[Extract provided]

In my opinion, for what it's worth, yes, it is controlling. I know you have the best intentions, but you are trying to MAKE your daughter do something. All the asking and reminders in the world won't make her do something if she doesn't want to. I agree with Peachy-what you CAN do is be there for your granddaughter. It's too bad her mother won't do that, but that's the way it is and you can't change that.
I understand wanting what you want from your daughter, but the reality is, if she does it because she's backed in a corner and several people had to be orchestrated to achieve an outcome where all involved are dragged into one person's drama - nothing positive will come of that, even if the end result is that the granddaughter is contacted.
Deep breath, you can't change your daughter. As a mom myself I understand. I've had to accept that my middle son takes after his father in being very manipulative, cunning, decietful and obstinate. I spent several years fighting it, hoping because he was young, etc that I could influence it. Now I realize he enjoys that behavior, he's getting older, nearly 14 and while he has a really sweet caring side which I adore, the reality is he has a side that uses people. He will have to learn what that behavior brings him on his own. I have talks with him about my values and beliefs, but outside of giving him insight or "sharing" with him - I can't change him.
I can for myself not buy into his manipulation and charm. That is something I can control.
Does it feel like you need to hand it over, or does it feel right to get caught up in it?
From what I have read in your post I get the feeling that you are erring toward handing it over. Can you make your daughter change her behaviour?
I like what the others have said too. Being there for your Granddaughter, when her own mother isn't, is a great opportunity to help and to develop a fantastic support and relationship with your grand daughter.

[/Extract provided]

Use the replies about a daughter and granddaughter to answer these questions.
1. Which person does the writer of the first paragraph agree with?
2. Who does the middle son take after in being manipulative and cunning?
3. How old is the middle son nearly?

[Collected material]

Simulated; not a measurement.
{"formula": "Rb3InV2O8", "space_group": "P-3m1", "property": "electric field gradients and quadrupole couplings", "method": {"name": "r²SCAN", "program": "dft", "known_error": "In our tests on 74 crystals, 83 quadrupole couplings of various elements lay typically 10% from the measured ones, and within 25% four times in five, though small ones can be far off."}, "notes": ["The gradients are for atoms at rest. Vzz is the tensor's principal value of largest size. A coupling is the size of eQVzz/h, for the isotope's tabulated quadrupole moment Q (Stone, IAEA, INDC(NDS)-0833, 2021). A site's number counts its element's sites in the structure's order.", "Spin–orbit coupling is left out, which can move the gradients at and beside In. In our tests it moved some heavy elements' by next to nothing, and Bi's in Bi₂Se₃ by over half.", "The remaining notes are on the crystal's structure and ground state.", "In a chromate or an alkali metal's vanadate, the gap in r²SCAN can be too wide, as four were by 15 to 23% in our tests."], "values": {"sites": {"Rb1": {"Vzz_1e21_V_per_m2": -3.04, "asymmetry": 0.0, "isotope": "87Rb", "quadrupole_coupling_size_MHz": 9.81, "highest_NQR_line_MHz": 4.9}, "Rb2": {"Vzz_1e21_V_per_m2": 1.7, "asymmetry": 0.0, "isotope": "87Rb", "quadrupole_coupling_size_MHz": 5.49, "highest_NQR_line_MHz": 2.74}, "In": {"Vzz_1e21_V_per_m2": 0.21, "asymmetry": 0.0, "Vzz_axis": "along c", "isotope": "115In", "quadrupole_coupling_size_MHz": 3.87, "highest_NQR_line_MHz": 0.646}, "V": {"Vzz_1e21_V_per_m2": -1.91, "asymmetry": 0.0, "isotope": "51V", "quadrupole_coupling_size_MHz": 2.4, "highest_NQR_line_MHz": 0.515}, "O1": {"Vzz_1e21_V_per_m2": 0.65, "asymmetry": 0.0, "isotope": "17O", "quadrupole_coupling_size_MHz": 0.401, "highest_NQR_line_MHz": 0.12}, "O2": {"Vzz_1e21_V_per_m2": 5.18, "asymmetry": 0.34, "isotope": "17O", "quadrupole_coupling_size_MHz": 3.21, "highest_NQR_line_MHz": 0.941}}}, "structure": {"cell": {"a": 5.881, "c": 7.79}, "sites": [["Rb", "1a", 0, 0, 0], ["Rb", "2d", "1/3", "2/3", 0.2986], ["In", "1b", 0, 0, 0.5], ["V", "2d", "1/3", "2/3", 0.7353], ["O", "2d", "1/3", "2/3", 0.9468], ["O", "6i", 0.1725, 0.8275, 0.6622]], "relaxed_in": "r²SCAN", "starting_structure": "a calculated one, made by putting other elements into a structure from the Materials Project or the Crystallography Open Database and relaxing it with the learned potential PET-OMat"}, "ground_state": {"method": "r²SCAN", "program": "dft", "energy_above_hull_meV_per_atom": 0, "magnetic_order": "none"}, "notes_on_the_results": {"notes": ["By Löwdin's projections, In's p orbital along the axis of Vzz holds 0.42 electrons, and the two across it 0.42 each on average. These counts move charge from anions to cations, so they compare only between sites with like neighbours, and to about 0.03 electron. In our tests an imbalance of under 0.2 electron followed the gradient poorly."]}, "run_times": {"this_property": ["r²SCAN single point with electric field gradients (14 atoms, 240 k-points): 25 s on 4 vCPUs (Intel Xeon).", "r²SCAN single point (14 atoms, 240 k-points): 33 s on 4 vCPUs (Intel Xeon).", "Together these used 3.9 vCPU-minutes."]}}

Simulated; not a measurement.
{"formula": "VIr", "space_group": "Cmmm", "property": "relaxed structure and ground state", "method": {"name": "BEEF-vdW", "program": "VASP 6.6.1", "in_general": "The crystal is relaxed with density functional theory in VASP, a plane-wave PAW code, using BEEF-vdW, a nonlocal van der Waals functional that was trained on molecules, solids and surfaces, with spin. DFT starts from a learned potential's guess (PET-MAD or PET-OMat) where that lies near the starting structure, and from the starting structure too where the guess goes far. A few collinear magnetic orders are tried wherever a moment survives, and the relaxation keeps the starting symmetry unless such an order lowers it. All this is at 0 K, for perfectly ordered crystals, without zero-point energy, spin–orbit coupling or a Hubbard U. VASP gives the energies, forces and stresses, and our own optimiser moves the atoms and the cell, with the stress corrected for the finite cutoff."}, "structure": {"cell": {"a": 5.828, "b": 6.768, "c": 2.818}, "sites": [["V", "4g", 0.2037, 0, 0], ["Ir", "4j", 0, 0.2839, 0.5]], "relaxed_in": "BEEF-vdW", "starting_structure": "a measured one from the Crystallography Open Database", "before_relaxation": {"space_group": "Cmmm", "cell": {"a": 5.791, "b": 6.756, "c": 2.796}, "sites": [["V", "4g", 0.22, 0, 0], ["Ir", "4j", 0, 0.28, 0.5]]}}, "values": {"volume_Å3_per_atom": 13.89, "density_g_per_cm3": 14.53, "formation_energy_eV_per_atom": -0.52, "band_gap_eV": 0.0, "magnetic_order": "none"}, "measured": ["Measured at an unlisted temperature: a = 5.791 Å, b = 6.756 Å and c = 2.796 Å (Giessen and Grant, Acta Crystallographica 18, 1080, 1965; COD 2310206). The relaxed volume is 1.6% larger. In the measured cell, the relaxed fractional coordinates put every atom within 0.10 Å of its measured place."], "notes_on_the_results": {"notes": ["Relaxed VIr: space group Cmmm, 4 atoms in the primitive cell, 13.89 Å³ per atom, 14.53 g/cm³", "Neighbours: V has 3 V (1 at 2.37 and 2 at 2.82 Å) and 8 Ir (4 at 2.66 and 4 at 2.67 Å). Ir has 8 V (4 at 2.66 and 4 at 2.67 Å) and 5 Ir (2 at 2.82, 1 at 2.93 and 2 at 2.95 Å).", "Formation energy: −0.520 eV per atom, from bcc V (space group Im-3m) and fcc Ir (space group Fm-3m).", "Magnetism: no moments. No lower state came from starting with parallel or opposed spins.", "Band gap (BEEF-vdW): none, so it is a metal. The density of states at the Fermi level, averaged over about 0.1 eV, is 0.63 per eV per atom."]}, "run_times": {"this_calculation": ["VASP, BEEF-vdW single point, 9 runs (light settings): from 31 s (4 atoms, 432 k-points) to 3.2 min (8 atoms, 6×6×6 k-mesh, spin-polarised) on 16 vCPUs (AMD EPYC), summing to 14 min.", "The learned potential PET-OMat, finite-difference Hessian to precondition DFT's relaxation, 2 runs (4 atoms): 9 to 12 s each on 4 vCPUs (AMD EPYC).", "VASP, BEEF-vdW relaxation, 2 runs (4 atoms): 2.0 min (350 k-points, 3 steps) and 6.9 min (1,944 k-points, 4 steps) on 16 vCPUs (AMD EPYC).", "VASP, BEEF-vdW single point with band energies (4 atoms, 784 k-points, bands at 347 k-points): 2.0 min on 16 vCPUs (AMD EPYC).", "Together these used 6.7 vCPU-hours."]}}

[/Collected material]

Response to the exercise
1. Peachy.
2. His father.
3. 14.